Question

A and b can complete a task in 30 days while working together. After a and b have been working together in 11 days, b is called away and a, complete the task all by himself in the next 28 days. If a has to work alone then in how many days the work will be completed?

Answer 1

Answer:

45 days

Step-by-step explanation:

Given :

'a' and b can complete a task in 30 days while working together.

After a and b have been working together in 11 days,

b is called away and a,

complete the task all by himself in the next 28 days.

If a has to work alone then in how many days the work will be completed?

Solution :

Statement 1 :

'a' and b can complete a task in 30 days while working together.

Let the total work done by a in 1 day be x,

Let the total work done by b in 1 day be y,.

Then,

⇒ 30x + 30y =  1   ( whole work done = 1)

__

In one day,

⇒ $x + y = \frac{1}{30}$  ...(i)

__

Statement 2 :

After a and b have been working together in 11 days,

b is called away and a,

complete the task all by himself in the next 28 days.

Work done in 11 days,

⇒ $11x +11y = \frac{11}{30}$  (from (1) )

After that,

'a' works alone to complete the remaining work in 28 days,.
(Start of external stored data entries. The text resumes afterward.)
Relaxed structures: YScMn2CSi2

Films of YScMn2CSi2 with (010) faces were cut to different thicknesses. Each has the bulk's composition, and bare surfaces. Indices refer to the conventional cell of the ordered crystal (Cm). The in-plane lattice was held at the bulk's, and all atoms relaxed.

YScMn2CSi2 (Cm), spin-polarized, relaxed in r2SCAN+rVV10:
{"group": "Cm", "cell": {"a": 10.384, "b": 3.725, "c": 6.745, "beta": 126.83}, "sites": [["C", "2a", 0.0763, 0.5, 0.3119], ["Mn", "2a", 0.2754, 0.5, 0.3821], ["Mn", "2a", 0.3678, 0, 0.2137], ["Sc", "2a", 0.1355, 0, 0.5831], ["Si", "2a", 0.2126, 0.5, 0.9729], ["Si", "2a", 0.4254, 0, 0.6108], ["Y", "2a", 0.0022, 0, 0.0026]]}

The (010) surface of YScMn2CSi2 (Cm), 3.7 Å film, spin-polarized, relaxed in r2SCAN:
14
Lattice="8.3428 -0.0596 0 -0.371 6.7547 0 0 0 14.849" pbc="T T F"
Mn 1.939 6.075 6.286
Si 1.716 1.605 6.422
Mn 7.022 4.363 6.397
Si 7.49 2.005 6.509
Y 4.028 3.37 6.58
C 0.332 5.226 6.621
Sc 5.364 0.235 6.914
Sc 1.007 3.642 7.935
C 4.689 1.819 8.228
Y 0.042 0.022 8.269
Si 3.133 5.412 8.34
Si 5.702 4.952 8.427
Mn 3.036 1.016 8.452
Mn 6.296 2.668 8.563

The (010) surface of YScMn2CSi2 (Cm), 3.7 Å film, spin-polarized, relaxed in PBEsol (doubtful: this method may have relaxed the cell to another structure than the given one):
14
Lattice="8.2395 0.0002 0 -0.3188 6.6389 0 0 0 14.849" pbc="T T F"
Si 1.674 1.575 6.29
Si 7.46 2.041 6.401
Y 3.989 3.458 6.487
Mn 1.914 5.987 6.585
Mn 6.991 4.302 6.736
C 0.329 5.151 6.793
Sc 5.352 0.178 6.857
Sc 1.072 3.497 7.992
Mn 3.031 0.983 8.113
C 4.608 1.832 8.056
Mn 6.193 2.668 8.264
Y 0.028 0.138 8.362
Si 3.181 5.361 8.448
Si 5.634 4.894 8.559

The (010) surface of YScMn2CSi2 (Cm), 3.7 Å film, spin-polarized, relaxed in r2SCAN+rVV10:
14
Lattice="8.3283 -0.061 0 -0.3716 6.7335 0 0 0 14.849" pbc="T T F"
Mn 1.939 6.051 6.29
Si 1.71 1.599 6.414
Mn 7.007 4.352 6.404
Si 7.477 1.997 6.503
Y 4.02 3.362 6.571
C 0.33 5.212 6.626
Sc 5.355 0.228 6.908
Sc 1.005 3.626 7.941
C 4.68 1.815 8.223
Y 0.042 0.026 8.278
Si 3.127 5.394 8.346
Mn 3.028 1.015 8.445
Si 5.689 4.935 8.435
Mn 6.289 2.654 8.559

The (010) surface of YScMn2CSi2 (Cm), 5.5 Å film, spin-polarized, relaxed in r2SCAN:
21
Lattice="8.3428 -0.0596 0 -0.371 6.7547 0 0 0 16.6979" pbc="T T F"
Si 1.634 1.606 6.378
Si 7.579 2.053 6.361
Mn 7.058 4.364 6.44
Mn 1.964 6.056 6.42
Y 3.965 3.382 6.515
C 0.386 5.142 6.567
Sc 5.349 0.263 6.776
Y 0.027 0.042 8.349
Mn 2.926 1.085 8.349
C 4.652 1.817 8.349
Mn 6.363 2.572 8.349
Sc 0.915 3.654 8.349
Si 5.676 4.925 8.349
Si 3.256 5.465 8.349
Sc 5.349 0.263 9.922
C 0.386 5.142 10.131
Y 3.965 3.382 10.183
Si 1.634 1.606 10.32
Si 7.579 2.053 10.337
Mn 7.058 4.364 10.257
Mn 1.964 6.056 10.278

The (010) surface of YScMn2CSi2 (Cm), 5.5 Å film, spin-polarized, relaxed in PBEsol:
21
Lattice="8.2395 0.0002 0 -0.3188 6.6389 0 0 0 16.6979" pbc="T T F"
Si 7.462 2.096 6.44
Si 1.701 1.539 6.47
Y 3.96 3.373 6.535
Mn 7.015 4.349 6.536
Mn 1.947 5.922 6.488
C 0.409 5.044 6.642
Sc 5.247 0.326 6.785
Y 0.004 0.041 8.349
Mn 2.993 1.037 8.349
C 4.61 1.855 8.349
Mn 6.248 2.639 8.349
Sc 0.976 3.58 8.349
Si 5.644 4.909 8.349
Si 3.204 5.396 8.349
Sc 5.247 0.326 9.913
C 0.409 5.044 10.056
Si 1.701 1.539 10.228
Y 3.96 3.373 10.163
Mn 7.015 4.349 10.162
Mn 1.947 5.922 10.21
Si 7.462 2.096 10.258

The (010) surface of YScMn2CSi2 (Cm), 5.5 Å film, spin-polarized, relaxed in r2SCAN+rVV10:
21
Lattice="8.3283 -0.061 0 -0.3716 6.7335 0 0 0 16.6979" pbc="T T F"
Si 1.63 1.601 6.377
Si 7.562 2.043 6.362
Mn 7.042 4.353 6.443
Mn 1.964 6.034 6.417
Y 3.96 3.37 6.512
C 0.386 5.124 6.568
Sc 5.338 0.261 6.772
Y 0.028 0.041 8.349
Mn 2.919 1.084 8.349
C 4.647 1.811 8.349
Mn 6.353 2.565 8.349
Sc 0.915 3.639 8.349
Si 5.663 4.91 8.349
Si 3.246 5.447 8.349
Sc 5.338 0.261 9.926
C 0.386 5.124 10.13
Y 3.96 3.37 10.186
Si 1.63 1.601 10.321
Si 7.562 2.043 10.336
Mn 7.042 4.353 10.255
Mn 1.964 6.034 10.281

The (010) surface of YScMn2CSi2 (Cm), 7.4 Å film, spin-polarized, relaxed in r2SCAN:
28
Lattice="8.3428 -0.0596 0 -0.371 6.7547 0 0 0 18.5469" pbc="T T F"
Si 1.666 1.629 6.437
Si 7.554 2.044 6.43
Mn 7.055 4.351 6.433
Mn 1.952 6.064 6.388
Y 3.973 3.354 6.523
C 0.375 5.149 6.55
Sc 5.372 0.284 6.808
Y 0.021 0.013 8.302
Mn 3.001 1.029 8.348
C 4.682 1.8 8.331
Sc 0.915 3.7 8.322
Si 5.673 4.932 8.333
Si 3.237 5.456 8.314
Mn 6.322 2.607 8.378
Sc 5.272 0.292 10.225
Si 1.687 1.585 10.214
Si 7.594 2.049 10.232
Y 4.007 3.36 10.245
Mn 6.987 4.376 10.199
C 0.325 5.207 10.216
Mn 1.965 6.014 10.169
Sc 1.015 3.691 11.738
Y 8.329 -0.054 12.023
C 4.732 1.742 11.997
Mn 3.069 1.003 12.114
Si 5.652 4.976 12.11
Si 3.197 5.451 12.117
Mn 6.309 2.657 12.159

The (010) surface of YScMn2CSi2 (Cm), 7.4 Å film, spin-polarized, relaxed in PBEsol:
28
Lattice="8.2395 0.0002 0 -0.3188 6.6389 0 0 0 18.5469" pbc="T T F"
Si 7.476 2.082 6.415
Si 1.694 1.56 6.452
Y 3.965 3.373 6.547
Mn 7.006 4.341 6.526
Mn 1.96 5.926 6.482
C 0.409 5.039 6.62
Sc 5.264 0.299 6.816
Y 0.015 0.021 8.324
Mn 2.998 1.035 8.304
C 4.626 1.821 8.342
Mn 6.243 2.624 8.301
Sc 0.939 3.64 8.362
Si 5.672 4.882 8.396
Si 3.19 5.422 8.382
Sc 5.218 0.321 10.185
Si 1.711 1.562 10.151
Si 7.47 2.102 10.165
Y 3.975 3.341 10.222
Mn 6.958 4.354 10.243
C 0.347 5.14 10.204
Mn 1.964 5.943 10.245
Sc 0.985 3.619 11.73
C 4.688 1.72 11.927
Y 0.004 0.053 12
Mn 3.046 1.022 12.021
Mn 6.239 2.606 12.065
Si 5.654 4.88 12.095
Si 3.197 5.401 12.132

The (010) surface of YScMn2CSi2 (Cm), 7.4 Å film, spin-polarized, relaxed in r2SCAN+rVV10:
28
Lattice="8.3283 -0.061 0 -0.3716 6.7335 0 0 0 18.5469" pbc="T T F"
Si 1.662 1.625 6.44
Si 7.539 2.034 6.428
Mn 7.038 4.341 6.435
Mn 1.952 6.045 6.393
Y 3.969 3.344 6.521
C 0.376 5.131 6.553
Sc 5.361 0.279 6.804
Y 0.02 0.013 8.306
Mn 2.994 1.025 8.346
C 4.67 1.792 8.332
Sc 0.912 3.686 8.328
Si 5.663 4.917 8.339
Si 3.231 5.438 8.318
Mn 6.311 2.597 8.377
Sc 5.262 0.288 10.218
Si 1.684 1.581 10.208
Si 7.581 2.04 10.229
Y 3.998 3.349 10.241
Mn 6.972 4.362 10.201
C 0.32 5.189 10.215
Mn 1.961 5.994 10.17
Sc 1.011 3.676 11.743
Y 8.319 -0.054 12.026
C 4.726 1.734 11.994
Mn 3.06 1.005 12.112
Si 5.64 4.961 12.107
Si 3.189 5.431 12.119
Mn 6.302 2.648 12.154

The (010) surface of YScMn2CSi2 (Cm), 9.2 Å film, spin-polarized, relaxed in r2SCAN:
35
Lattice="8.3428 -0.0596 0 -0.371 6.7547 0 0 0 20.3958" pbc="T T F"
Si 1.67 1.616 6.405
Si 7.55 2.046 6.402
Mn 7.056 4.361 6.428
Mn 1.954 6.06 6.379
Y 3.974 3.36 6.524
C 0.385 5.144 6.541
Sc 5.367 0.282 6.792
Y 0.03 0.01 8.3
Mn 2.989 1.026 8.334
C 4.676 1.793 8.32
Sc 0.926 3.691 8.312
Si 5.68 4.956 8.344
Si 3.227 5.456 8.321
Mn 6.323 2.617 8.358
Sc 5.265 0.321 10.198
Si 1.671 1.588 10.198
Si 7.622 2.067 10.198
Y 3.983 3.347 10.198
Mn 7.011 4.36 10.198
C 0.348 5.164 10.198
Mn 1.965 6.016 10.198
Mn 6.323 2.617 12.038
Y 0.03 0.01 12.096
Mn 2.989 1.026 12.062
C 4.676 1.793 12.076
Sc 0.926 3.691 12.084
Si 5.68 4.956 12.051
Si 3.227 5.456 12.075
Sc 5.367 0.282 13.604
Y 3.974 3.36 13.872
C 0.385 5.144 13.855
Si 1.67 1.616 13.99
Si 7.55 2.046 13.994
Mn 7.056 4.361 13.968
Mn 1.954 6.06 14.017

The (010) surface of YScMn2CSi2 (Cm), 9.2 Å film, spin-polarized, relaxed in PBEsol:
35
Lattice="8.2395 0.0002 0 -0.3188 6.6389 0 0 0 20.3958" pbc="T T F"
Si 7.484 2.083 6.421
Si 1.692 1.554 6.452
Y 3.969 3.373 6.534
Mn 7.013 4.336 6.537
Mn 1.956 5.932 6.484
C 0.411 5.041 6.636
Sc 5.263 0.297 6.8
Y 0.01 0.021 8.344
Mn 2.987 1.047 8.32
C 4.624 1.818 8.328
Mn 6.249 2.609 8.312
Sc 0.957 3.628 8.371
Si 5.658 4.888 8.388
Si 3.209 5.426 8.366
Sc 5.201 0.352 10.198
Si 1.71 1.538 10.198
Si 7.482 2.136 10.198
Y 3.965 3.327 10.198
Mn 6.966 4.36 10.198
C 0.371 5.084 10.198
Mn 1.959 5.918 10.198
Sc 0.957 3.628 12.024
Si 5.658 4.888 12.008
Si 3.209 5.426 12.03
Y 0.01 0.021 12.052
Mn 2.987 1.047 12.075
C 4.624 1.818 12.068
Mn 6.249 2.609 12.084
Sc 5.263 0.297 13.596
C 0.411 5.041 13.76
Si 1.692 1.554 13.944
Y 3.969 3.373 13.861
Mn 7.013 4.336 13.859
Mn 1.956 5.932 13.912
Si 7.484 2.083 13.974

The (010) surface of YScMn2CSi2 (Cm), 9.2 Å film, spin-polarized, relaxed in r2SCAN+rVV10:
35
Lattice="8.3283 -0.061 0 -0.3716 6.7335 0 0 0 20.3958" pbc="T T F"
Si 1.665 1.611 6.411
Si 7.537 2.037 6.406
Mn 7.038 4.349 6.436
Mn 1.954 6.038 6.385
Y 3.969 3.351 6.523
C 0.385 5.125 6.545
Sc 5.355 0.279 6.792
Y 0.03 0.01 8.306
Mn 2.982 1.025 8.336
C 4.668 1.788 8.323
Sc 0.925 3.676 8.32
Si 3.221 5.439 8.328
Mn 6.313 2.607 8.36
Si 5.667 4.939 8.352
Sc 5.259 0.318 10.198
Si 1.669 1.585 10.198
Si 7.606 2.057 10.198
Y 3.973 3.335 10.198
Mn 6.997 4.344 10.198
C 0.347 5.147 10.198
Mn 1.962 6 10.198
Mn 6.313 2.607 12.036
Si 5.667 4.939 12.044
Y 0.03 0.01 12.09
Mn 2.982 1.025 12.06
C 4.668 1.788 12.073
Sc 0.925 3.676 12.076
Si 3.221 5.439 12.068
Sc 5.355 0.279 13.604
Y 3.969 3.351 13.873
C 0.385 5.125 13.851
Si 1.665 1.611 13.985
Si 7.537 2.037 13.99
Mn 7.038 4.349 13.96
Mn 1.954 6.038 14.011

⇒ work done by a in 28 days = remaining work = total - work already completed,

⇒ $28x = 1 - \frac{11}{30} = \frac{30 - 11}{30} = \frac{19}{30}$

⇒ $28x = \frac{19}{30}$

⇒ $x = \frac{19}{28 \times 30} = \frac{19}{840}$

∴ Work done by 'a' in 1 day = $\frac{19}{840}$

∴ time taken for 'a to complete work by himself is,

⇒ $\frac{840}{19}$≈ 45 days